We have to use C "for performance reasons"

Arthur Ulfeldt picture Arthur Ulfeldt · Aug 3, 2009 · Viewed 8.7k times · Source

In this age of many languages, there seems to be a great language for just about every task and I find myself professionally struggling against a mantra of "nothing but C is fast", where fast is really intended to mean "fast enough". I work with very rational open-minded people, who like to compare numbers, and all I have are thoughts and opinions. Could you help me find my way past subjective opinions and into the "real world"?

Would you help me find research as to what if any other languages could be used for embedded and (Linux) systems programming? I very well could be pushing a false hypothesis and would greatly appreciate research to show me this.

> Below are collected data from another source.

Simulation summary

r²SCAN gives Cu7S8 (R-3m, rhombohedral) a volume of 16.9 Å³/atom.

r2SCAN+rVV10 gives RbBiAl2O6 (C2/m, monoclinic) a volume of 15.6 Å³/atom.

r2SCAN+rVV10 gives orthorhombic perovskite potassium calcium trichloride a volume of 27.9 Å³/atom.

r2SCAN+D3 gives NbCI (Pmmn) a volume of 23.0 Å³/atom.

r2SCAN+rVV10 gives Sr5SnBr6 (C2/m) a volume of 38.3 Å³/atom.

r2SCAN+U predicts that VOF (vanadium(III) oxyfluoride) (Pnma, orthorhombic) has a volume of 12.0 Å³/atom.

r2SCAN+U predicts that Cs3NiO2(O2)2 (C2, monoclinic) has a volume of 23.2 Å³/atom.

r2SCAN+U+rVV10 gives MnCr2I6 (Pnnm) a volume of 33.8 Å³/atom.

r2SCAN+rVV10 predicts that LuWO4Cl (P-1) has a volume of 16.5 Å³/atom.

GGA-PBE gives LiLaTiO4 (P4/nmm) a volume of 12.5 Å³/atom. When LiLaTiO4 (P4/nmm) is measured, the volume is 12.28 Å³/atom (diffraction).

r²SCAN gives TiSeBr (Pm, monoclinic) a volume of 25.2 Å³/atom.

r²SCAN predicts that BaSr2BN3 (P4/mmm, tetragonal) has a volume of 19.1 Å³/atom.

GGA-PBE gives Pd8PtAs (C2/m, monoclinic) a volume of 15.4 Å³/atom.

HSE predicts that Na2CO3 (disodium carbonate) (P-62m, hexagonal) has a volume of 11.1 Å³/atom. Experimentally, Na2CO3 (C2/m) has a volume of 11.39 Å³/atom (110 K, diffraction).

r²SCAN gives cubic Laves phase YCo2 (Fd-3m, cubic) (spin-unpolarized) a volume of 14.6 Å³/atom. Measurements on YCo2 (Fd-3m) find a volume of 15.65 Å³/atom (diffraction).

r2SCAN+rVV10 predicts that TaAs (tantalum monoarsenide) (I41md, tetragonal) has a volume of 17.2 Å³/atom.

r²SCAN gives K3CrS4 (P-421c, tetragonal) a volume of 27.8 Å³/atom.

GGA-PBE predicts that Sc2PdTe (Fm-3m, cubic) has a volume of 20.8 Å³/atom.

r²SCAN predicts that HfCo3B (P4/mbm, tetragonal) has a volume of 11.2 Å³/atom.

r2SCAN+rVV10 gives TlHg3O2F3 (Cmc21, orthorhombic) a volume of 16.4 Å³/atom.

r2SCAN+rVV10 predicts that Cs4AuCl5 (Amm2, orthorhombic) has a volume of 32.6 Å³/atom.

r2SCAN+rVV10 predicts that AlBS3 (C2/m) has a volume of 16.2 Å³/atom.

GGA-PBE gives Na2MgSn (P63/mmc, hexagonal) a volume of 28.2 Å³/atom. Experimentally, it has a volume of 27.85 Å³/atom (293 K, diffraction).

r2SCAN+U+rVV10 gives Tl3Fe2Br2Cl7 (C2/m, monoclinic) a volume of 25.7 Å³/atom.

Could you please link or include good numbers so as to help keep the "that's just his/her opinion" comments to a minimum.


So these are my particular requirements

  • memory is not a serious constraint
  • portability is not a serious concern
  • this is not a real time system

Answer

Reed Copsey picture Reed Copsey · Aug 3, 2009

In my experience, using C for embedded and systems programming isn't necessarily a performance issue - it's often a portability issue. C tends to be the most portable, well supported language on just about every platform, especially on embedded systems platforms.

If you wish to use something else in an embedded system, it's often a matter of figuring out what options are available, then determining whether the performance, memory consumption, library support, etc, are "good enough" for your situation.